The exhibition will present numerous recent works mainly taken from three series on which the American artist has been working for some years: LDV, mixed media on paper; Sisters, works made from wax and exhibited on the wall; and The Long Winfred, a long work consisting of various wax elements placed on wooden structures. The title of the show refers to one of the most characteristic components of Arends’ work, wax, which is used both in two-dimensional and three-dimensional works. In fact it is this material that permits the ductility and physicality that, over the years, has become a defining element of his work.

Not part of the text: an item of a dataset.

Simulation summary

Formula  Space group  Method  Remark  Highest phonon wavenumber at q = 0 (without LO–TO splitting) [1/cm]
HfSnGe₂O₈  Cm  HSE03  without LO-TO splitting  815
Calculated properties

When indium replacing titanium in titanium disilicide [Fddd, no. 70] is calculated with RPBE on r2SCAN geometries (remark: not checked against measurements), the E_sol(In), μ_In = E_bulk(In), μ_Ti = E_bulk(Ti) is 4.25 eV.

In this, his third solo exhibition in the gallery, Arends is showing works using different techniques but all with precise and organic aesthetic choices linked to abstraction and inquiries into the boundaries between painting and sculpture. In fact all Arends’ works present us with the need to think deeply about the very foundations of art and its role. Despite this analytical vision, one that never loses sight of painting’s autonomy and non-referentiality (and this has been typical of his whole career), Stuart Arends’ works are enlivened by their contamination with personal notations, narratives, and the taste of the person who makes them. So memories and images are evoked without any kind of concession to illustration. The Winfrid series, for example, alludes to the small village in South Dakota where the artist’s mother spent her childhood.
Roberto Pinto has written an essay for the exhibition.